Authored by spatel on Dec 17 2021, 1:34 PM.

Details

Summary

Instead of summing leading zeros on the input operands, multiply the max possible values of those inputs and count the leading zeros of the result. This can give us an extra zero bit (typically in cases where one of the operands is a known constant).

This allows folding away the remaining 'add' ops in the motivating bug (modeled in the PhaseOrdering IR test):
https://github.com/llvm/llvm-project/issues/48399

Diff Detail

Event Timeline

spatel created this revision.Dec 17 2021, 1:34 PM
spatel requested review of this revision.Dec 17 2021, 1:34 PM
Herald added a project: Restricted Project. · View Herald TranscriptDec 17 2021, 1:34 PM
spatel edited the summary of this revision. (Show Details)Dec 17 2021, 1:42 PM
RKSimon added inline comments.Dec 18 2021, 2:44 PM
llvm/lib/Support/KnownBits.cpp
428–435

I'm not certain, but this assert (and the max() feeding it) doesn't look quite right - please can you double check it?
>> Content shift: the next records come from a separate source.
According to ML-r²SCAN+rVV10 with HSE06 band edges, Cl on Se's site in CsTeSe3 (P21/c) (remark: further charges may be stable) has a transition level above valence band (0/-1) of 0.51 eV.
According to ML-HSE06 hybrid DFT, NaCl-type terbium nitride (remark: 4f levels left out) has an estimated band gap of 0.71 eV.
At the ML-DD-RSH-CAM level, antisite Bi on the Rb sublattice (Bi$_\text{Rb}$) in BaBiRb (P4/nmm) (remark: further charges may be stable) shows a transition level above valence band (0/-1) of 1.28 eV.
At the ML-r²SCAN+U level, InO$_{48}$V$_{16}$Zn$_{15}$ (P1) shows a bulk modulus of 149 GPa.
According to ML-r²SCAN with HSE06 band edges, WP2 on BP(001) (remark: this method failed a lab check) has an electron barrier of 1.10 eV.
At the ML-r2SCAN meta-GGA level, O$_{8}$Sn$_{3}$Zr (Cmmm) (remark: without LO-TO splitting) shows a highest zone-center phonon of 766 cm-1.
According to ML-r2SCAN meta-GGA, La3Sn10Pd18W2 (Imm2) has a bulk modulus of 127 GPa.
At the ML-r²SCAN+rVV10 level, Rh(001) on Na2O(110) (antifluorite structure) (remark: this method failed a lab check) shows a work of separation of 1.51 J/m².
According to ML-r²SCANh, Al$_{8}$As$_{7}$Sb (F-43m) has a static dielectric constant of 10.1.
According to ML-r2SCAN meta-GGA, C$_{3}$O$_{4}$Y$_{8}$Zr$_{5}$ (I4/mmm) has a shear modulus of 74 GPa.
According to ML-r²SCAN with hybrid band edges, amorphous Zr0.9Lu0.1O1.95 on Ge (remark: a learned potential made the glass; this method failed a lab check) has an electron barrier of 2.20 eV.
According to ML-r2SCAN meta-GGA, SiAu6Te2 (P4/mmm) has a bulk modulus of 70 GPa.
Compound  Space group  Functional  Spin splitting of the conduction band [meV]
Lu3 Sb1 Se6  P2_1/m, no. 11  ML-r2SCAN+SOC  0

| Compound | Symmetry | Method | Volume [Å³/atom] |
|---|---|---|---|
| Tl2NiF5 | Pbam | ML-r2SCAN+U | 15.6 |
| NO7PPt | Cc, #9 | ML-r2SCAN | 12.5 |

two-layer HfNBr; ML-r2SCAN+rVV10 (remark: this method failed a lab check); work of separation: 0.254 J/m²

spatel added inline comments.
llvm/lib/Support/KnownBits.cpp
428–435

I think it's correct (otherwise, the exhaustive unit tests for mul should find an error).
As an example, try a 4-bit mul -- 0??? * 00?? :

  1. Max wide product: 0000_0111 * 0000_0011 = 0001_0101 (7 * 3 = 21)
  2. Leading zeros of wide max product = 3
  3. Leading zeros of actual result = max(3, 4) - 4 = 0 (there are no LZ in case of overflow)

But this does suggest a more efficient implementation (and possibly easier to read) - use "umul_ov" instead of widening.
Let me update and see if that looks better.

spatel updated this revision to Diff 395326.Dec 19 2021, 6:21 AM

Patch updated: use multiply with overflow instead of wide multiply for efficiency (and possibly easier to read). This obsoletes any opportunities for an assert AFAICT.

lebedev.ri accepted this revision.Dec 19 2021, 6:24 AM

LG
We *really* need precision tests for KnownBits / ConstantRange.

This revision is now accepted and ready to land.Dec 19 2021, 6:24 AM

LG
We *really* need precision tests for KnownBits / ConstantRange.

Thanks!

Side note: I was wondering how we handle the known sign bit for mul; it is not done here, but it is in the caller code in ValueTracking's computeKnownBitsMul(). I'm not sure if there's a reason for that.

RKSimon accepted this revision.Dec 19 2021, 7:09 AM

Thanks for checking! LGTM - cheers

This revision was landed with ongoing or failed builds.Dec 20 2021, 6:12 AM
This revision was automatically updated to reflect the committed changes.